What will the effect of registration be?
One of the primary goals of the PPS was to create a set of clear rules for appointees in formal administrations, liquidations and receiverships to use when distributing repayment of monies owed over personal property.
Because it is very common for two businesses to hold ‘secured interests’ in the same property, the rules of priority under the PPS Act become very important. Businesses may have an interest in the same property where, for example, a Business has a loan or overdraft facility which is secured by a floating charge over the assets and inventory of the business by a bank. The Business also has a supply agreement for inventory with a manufacturer which contains a Retention of Title provision. In this example, both the bank and the supplier of inventory will have a ‘security interest’ in that property.
Registration of a security interest on the PPS register will enhance the secured parties’ priority interests under the default priority rules in the PPS Act. The default priority rules state that:
- Registered security interests will have priority over unregistered interests;
- Priority between two or more registered security interests will be determined by order of registration;
- Priority between two or more unregistered security interests will be determined by order of attachment.
A secured party with a PMSI may benefit from a ‘super-priority’ which will defeat other security interests that were created and registered before the PMSI.
PSMI’s are a powerful tool established to protect the security interest holder who provides the payment of terms or the finance assistance in order to enable the purchase or acquisition of personal property.
For example, a company granted a floating charge to a bank which his registered on the PPS register. The company subsequently purchases inventory on a Retention of Title basis from its supplier which is registered on the PPS register as a PMSI. In the event that the company becomes insolvent the suppliers registered PSMI will have super priority and defeat the security interest of the bank which was earlier.
What are the time limits in which to register a security interest?
The PPS Act imposes strict time limits for registration of security interests in particular the PMSI which gives super priority. Because of these strict time restraints businesses must have processes in place to register their security interest within the time limits otherwise they will not benefit from the protection of registration which gives their security priority.

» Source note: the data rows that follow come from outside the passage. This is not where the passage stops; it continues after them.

{"compound": "ruthenium", "space_group": "P6_3/mmc", "system": "close-packed ledges of alternating A and B character on the (0001) surface plane, stepped (01-16) face without reconstruction, monolayer steps, 7.0 Å terrace width, two alternating step edges averaged", "method": "GGA-PBEsol", "step relaxation energy per period (unrelaxed minus relaxed) [meV]": 103, "excess broken bonds over the flat terrace per repeat unit of the step edge (bond length ≤ 3.15 Å)": 2, "unit cell length along the step edge [angstrom]": 2.69, "step height h [angstrom]": 2.12}
{"compound": "zinc oxide", "system": "complex of a nitrogen atom occupying an oxygen lattice site and a native zinc interstitial, charge +2, spin 1/2, about C1 symmetry, nucleus: Zn with 3 O at 1.95 to 1.97 Å and 1 N at 2.09 Å, 2.09 Å from the atom with the most spin", "method": "PBEsol on HSE06 geometries", "remark": "the isotropic part lacks core polarization", "isotropic part of the zinc-67 hyperfine coupling [MHz]": -7.56, "⁶⁷Zn dipolar hyperfine coupling T (A∥ = a_iso + 2T) [MHz]": 5.71}
{"compound": "amorphous In-Ga-Zn oxide (In:Ga:Zn = 5:1:3)", "system": "In atom (bonded to 6 O; to 5 O without the defect; 2.71 Å from the defect) at an O vacancy holding two H (charge +2; as one H on metal and a hydroxyl; the missing O was bonded to 3 In and 1 Zn; nearest metals In at 2.0 Å, In at 2.5 Å, In at 2.6 Å, Zn at 2.6 Å and In at 3.6 Å)", "method": "r²SCAN", "remark": "not checked against measurements; a learned potential made the glass; without the cell's charged background, about 0.2 eV higher per unit of positive charge; with the core hole its sign may differ", "In 1s binding energy shift without final-state effects, relative to the In average in the defect-free film [eV]": -0.04, "In 1s binding energy shift in the initial-state approximation, relative to the same atom without the defect [eV]": 0.34}
{"compound": "non-crystalline In–Ga–Zn oxide with [In]:[Ga]:[Zn] = 4:1:1", "system": "In atom (neighbours O at 2.04, 2.07, 2.10, 2.12 and 2.23 Å; nearest metal In at 3.19 Å; 2.45 Å from the defect) at an O vacancy (charge +1; the missing O was bonded to 3 In and 1 Zn; nearest metals In at 2.0 Å, In at 2.3 Å, Zn at 2.4 Å, In at 2.4 Å and Zn at 3.2 Å)", "method": "LAK on r2SCAN geometries", "remark": "a learned potential made the glass; it may ionize in a larger cell; this form is never the stable one in HSE06", "integrated s spin density within the atom's PAW sphere [electrons]": 0.002, "p-orbital spin population in the atom's PAW sphere [electrons]": -0.002, "d contribution to the atomic spin moment inside the PAW sphere [electrons]": 0.000}
{"compound": "amorphous phase of InGaZnO4 (3 K/ps quench)", "system": "O atom (bonded to 1 In and 2 Ga; 3.60 Å from the defect) at an O vacancy (charge 0; the missing O was bonded to 2 Ga and 1 Zn; nearest metals Ga at 1.4 Å, Zn at 1.4 Å, Ga at 2.1 Å, Zn at 3.5 Å and Zn at 3.6 Å)", "method": "LAK on r2SCAN geometries", "remark": "such values missed their lab check; a learned potential made the glass", "C_Q(¹⁷O) [MHz]": 4.95}
{"compound": "tetragonal (P42/nmc) Hf0.5Zr0.5O2 with Cr on 18.8% of the cation sites and compensating vacancies on 4.69% of the O sites", "system": "stress-free, one quasi-random Hf13Zr13Cr6O61 cell", "method": "r2SCAN+rVV10", "remark": "not checked against measurements; the tetragonal cell is distorted, and is tetragonal only on average", "shortest axis of the pseudocubic unit cell [angstrom]": 5.041, "intermediate pseudo-cubic cell parameter [angstrom]": 5.046, "length of the longest pseudocubic cell edge [angstrom]": 5.167}
{"compound": "a-Ta2O5 slab with 4.7 surface OH per nm²", "system": "bis(tert-butylimido)bis(dimethylamido)molybdenum adsorbed, surface cell area 1.27 nm², p = 10 Pa", "method": "transition-state theory on ωB97M-V//r2SCAN+rVV10", "remark": "not checked against measurements; a lower, reacted state exists; crowded by its periodic images; one patch of a glass that a learned potential made; the slab has a lower form", "log₁₀ of the equilibrium fractional surface coverage of the undissociated molecule at 250 °C, reactions excluded": -0.1}
{"compound": "monoclinic hafnia", "system": "tungsten interstitial, charge +3, spin 1/2, about C1 symmetry, nucleus: W with 7 O at 2.03 to 2.28 Å and 1 Hf at 2.52 Å, part of the defect and with the most spin", "method": "HSE", "remark": "transition-metal guests' couplings missed their lab check; the orbital term is left out, and may be large; the isotropic part lacks core polarization; in a test radical the isotropic part was over 25% off the all-electron value", "dipolar hyperfine constant T(¹⁸³W) (A∥ = A_iso + 2T) [MHz]": 27.9}
{"compound": "Cu(111) (clean surface)", "system": "F atom (bonded to I, and to Cu of the surface; F-I 2.01 Å, F-surface Cu 2.27 Å; one of 2 alike) of intact adsorbed IF5, adsorbate coverage of 1.14 per nm²", "method": "r2SCAN on r2SCAN+rVV10 geometries", "remark": "partly dissociated, with a bond stretched by over 18%", "ground-state Bader charge of F [e]": -0.66, "final-state partial charge on F from Bader analysis, including the charge of the core hole [e]": -0.04, "screening electrons gained by the adsorbate with the core hole (Bader count, which overstates charge transfer)": 0.68}
{"compound": "bare Mo(110) slab", "system": "H2O adsorbed on a full inhibitor layer of 3-hexyne (bound by hexyne → C6H9* + ½ H2; 3.3 per nm²), surface cell area 1.54 nm², p = 10 Pa", "method": "transition-state theory on optB88-vdW//r2SCAN+rVV10", "remark": "r2SCAN+rVV10 missed its lab check on layers' densities and losses", "log₁₀ of the equilibrium fractional surface coverage of the undissociated molecule at 250 °C, reactions excluded": -8.7}
{"compound": "CoSi2", "space_group": "Fm-3m", "system": "off-center O on Si's site", "method": "PBEsol + defect scattering theory", "remark": "not checked against measurements", "Δρ0/c in the dilute limit [μΩ cm per at.%]": 18.6}
{"compound": "non-crystalline In–Ga–Zn oxide with [In]:[Ga]:[Zn] = 3:1:2", "system": "Ga atom (bonded to 4 O; 3.68 Å from the defect) at an O vacancy holding one H (charge -1; as H on metal; the missing O was bonded to 2 In and 1 Ga; nearest metals Ga at 1.8 Å, In at 2.2 Å, In at 2.4 Å, Ga at 3.4 Å and Zn at 3.5 Å)", "method": "r²SCAN", "remark": "not checked against measurements; a learned potential made the glass; it may ionize in a larger cell; metals trap two of the electrons, and in HSE06 such forms are almost never as stable as charge +1; without the cell's charged background, about 0.2 eV higher per unit of positive charge; with the core hole its sign may differ", "Ga 1s binding energy shift without final-state effects, relative to the Ga average in the defect-free film [eV]": -0.21, "Ga 1s binding energy shift in the initial-state approximation, relative to the same atom without the defect [eV]": -0.38}
{"compound": "4H-silicon carbide", "system": "complex of a magnesium atom occupying a silicon lattice site and a silicon vacancy, 4H polytype, charge +1, spin 3/2, on the quasi-cubic site of Si and the quasi-cubic site of Si, about C1 symmetry, nucleus: Si with 4 C at 1.85 to 1.90 Å, 1.85 Å from the atom with the most spin", "method": "HSE", "remark": "a state with opposed spins is lower; the ground state is unsure; the isotropic part lacks core polarization", "²⁹Si Fermi contact term [MHz]": 18.7, "anisotropic ²⁹Si hyperfine constant b (A∥ = a + 2b) [MHz]": 0.48}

Will businesses that are yet to adapt their processes be unprotected?
The PPS Act contains a Transitional Security Interest Regime that establishes a bridging period in which businesses can transition to the new system without being adversely affected.
The Transitional Security Interest Regime will be effective until the 30 January 2014. During this period security transactions that were created before the PPS came into effect will be deemed to be capable of registration on the register regardless of whether the security agreement meets the criteria established by the Act. The Transitional Security Interests, which are not registered on the PPS register will have the same priority rights as other unregistered security interests. These Transitional Security Interests will expire after January 30 2014 or after the secured party has registered the interest on the register.
All security interests on relevant Commonwealth, State and territory registers existing before January 30 2012 have been migrated to the PPS register. Businesses should search the PPS register to check whether existing registrations have been migrated to the new PPS register.
What benefits will registration provide Franchise Businesses?
During an uncertain economic climate where business failure is high, franchisors and other suppliers of goods and other personal property to the franchise sector on credit terms are often at risk of not being paid, if the customer becomes insolvent. PPS registration can provide security for payment of goods, equipment and other intangible property supplied on credit.